### Work order
In the passage below on the enterprise journey, what does the speaker say the case studies will be about?

### Document passage
-*-

Thanks for giving the history of Amedia and where the developers have evolved from. So I'll take it over and basically give them a view of what has really changed from a technical or a process angle. So for sure, this is something that you would have all seen and enterprise journey is complex. And once you get there, it brings in a lot of challenges, right? When, when the environments get big, when the number of people in your organizations become big, uh, there are things like change control approval kits, uh, the large environments, uh, environment shifting from pre-prod to prod or a dev to QA, to product, et cetera, right? What really enables developers to move in this journey to be fast, right? Uh, so basically one of the core competence is the quality of tools or the new age tools that we bring in. So I'll give you some case studies in terms of what tools that we use, but we also look at what the transformations have been.

-*-

### Data for analysis
First-principles data

With r2SCAN+rVV10, we obtain for PbZrO4 (P-421m, #113) a formation energy per atom of -2.39 eV per atom.
With r²SCAN, we obtain for layered perovskite Sr2RuO4 (I4/mmm) a formation energy per atom of -2.36 eV per atom.
With r2SCAN+rVV10, we obtain for Sr2GaGeP (Cmc21, #36) a formation energy per atom of -0.90 eV per atom.
With r2SCAN+rVV10, we obtain for Cu2InS3 (Fdd2, #43) a formation energy per atom of -0.53 eV per atom.
Calculations on Ba5In6O14 (Cmc21) with r²SCAN yield a formation energy per atom of -2.19 eV per atom.
With r²SCAN, we obtain for Cu2SnSe2S (Cmc21) a formation energy per atom of -0.35 eV per atom.
Calculations on CuIn2AsS2 (I-4m2, #119) with r²SCAN yield a formation energy per atom of -0.53 eV per atom.
With r2SCAN+rVV10, we obtain for Ca2CdN2 (I4/mmm, #139) a formation energy per atom of -0.73 eV per atom.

-*-

### Solved problem
They will be about the tools that the speaker's group uses.